Auchincloss’ maternal great-grandfather was a Russian Jew who fled the pogroms. His grandfather fought in W.W. II and went to college on the G.I. bill. That family history and his own wartime experience have heightened his interest in foreign policy. He asserts we should not be fighting two wars simultaneously (Afghanistan in Asia and Iraq in the Middle East), explaining that our involvement is a waste of blood and treasure, a misuse of American military power.  Although we’ve spent $6 trillion on Afghanistan and Iraq since 2001, “those wars are strategically useless,” he says. “They’ve accomplished nothing.” He sees our core priorities in the Middle East as protecting Israel and eliminating safe harbors for  terrorists.

He worries about Congress’ having ceded power to the Executive over spending priorities and where we wage war. He maintains the Pentagon doesn’t need a trillion dollar budget.

Auchincloss’ descriptions of his accomplishments as a city councilor may seem a little thin.  He cites his communication with constituents, including regular office hours, a monthly newsletter, and overall trying to be objective and  analytical. That seems a low bar given our expectation that all our councilors should at least do that.  He also feels he has  moved forward the Council’s “conversation” on developing a progressive land use policy, and he is proud of Newton’s Welcoming City ordinance, which makes Newton effectively a sanctuary city.

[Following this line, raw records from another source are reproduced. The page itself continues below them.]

{"compound": "Co5 Mn2 Ni1", "space_group": "Cmmm, No. 65", "method": "vdW-DF-cx", "D(E) averaged from about 0.4 eV below to about 0.4 eV above EF [states/eV per atom]": 1.486, "near-EF spin polarization [%]": 38.14, "largest atomic spin magnetic moment [μ_B]": 2.073}
{"compound": "F8 O1 W2", "space_group": "C2/m, No. 12", "system": "neutral F-site vacancy (V_F) (site 3 of 3), 33-site supercell", "method": "rVV10", "D(E) averaged from about 0.4 eV below to about 0.4 eV above EF [states/eV per atom]": 0.478}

First-principles data

| compound | space group | case | theory | remark | substitution energy [eV] |
|---|---|---|---|---|---|
| Ag9LaZn3 | P-1, triclinic | Pb_Ag center (10-fold site), 1/18 substitution | HSE06 | - | 0.3 |
| CdSc2Se4 | I4_1/amd, tetragonal | Ca_Sc center, 1/8 substitution | LDA | doubtful: it includes the strain energy of another functional's geometry | 1.2 |
| pyrite-type GeN2 | Pa-3 | C substituting for Ge, 1 in 16 | PBEsol | - | 5.3 |
| Al3LaPt4 | R-3m, rhombohedral | Sn_Al center (8-fold site), 1/21 substitution | r2SCAN+SOC | doubtful: it includes the strain energy of another functional's geometry | 2.5 |
| IrTa | Pmma, orthorhombic | Cu_Ir center (site 1 of 2), 1/12 substitution | LDA | doubtful: it includes the strain energy of another functional's geometry | 1.4 |
| Hf2S10VZr2 | P3m1, trigonal | Br_S center (site 2 of 10), 1/30 substitution | rVV10 | - | 0.0 |
| Al5S8 | F-43m, cubic | P_S center (3-fold site), 1/32 substitution | PET-OMAD-S (machine-learned potential) | - | 0.1 |
| orthorhombic perovskite yttrium orthoscandate | - | Co_Sc center, 1/8 substitution | HSE06 | - | 6.3 |
| YCu2O4 | C2/c | Cd substituting for Cu, 1 in 8 | TM | doubtful: it includes the strain energy of another functional's geometry | -0.2 |
| Ca3HfZr2N6 | C2/m | S substituting for N (next to 3 Ca, 2 Hf and 1 Zr), 1 in 18 | r2SCAN+D3(BJ)-ATM | - | 0.3 |
| Hf2Zr2WC5 | R3m | Nb substituting for Hf (site 2 of 2), 1 in 6 | r2SCAN+SOC | doubtful: it includes the strain energy of another functional's geometry | 0.6 |
| Al2OSc6 | Fm-3m, cubic | Se_O center, 1/4 substitution | PBEsol | - | 5.0 |
| Ir3Mg2Ta2 | R-3m, rhombohedral | Ru_Ir center (11-fold site), 1/12 substitution | r2SCAN | - | 0.9 |
| Cd8SeTe7 | P3m1 | P substituting for Se, 1 in 4 | r2SCAN | - | 2.2 |
| CdGa4O7 | C2/c, monoclinic | Hg_Ga center (site 2 of 2), 1/8 substitution | GAM | doubtful: it includes the strain energy of another functional's geometry | 6.3 |
| Ge3Na2P3 | P-1, triclinic | Ca_Na center (12-fold site), 1/8 substitution | PET-OMat-S (machine-learned potential) | - | -1.0 |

Auchincloss is bright and policy-oriented and could be helped in the race by Newton’s being the largest community in the district, though fellow city councilor Becky Grossman, running for the same seat, may divide their home town support.  All the candidates – now as many as nine – face an uphill challenge in this oft-gerrymandered, serpentine Congressional district, which runs from Newton and Brookline in the north to Attleborough and other towns near the Rhode Island border.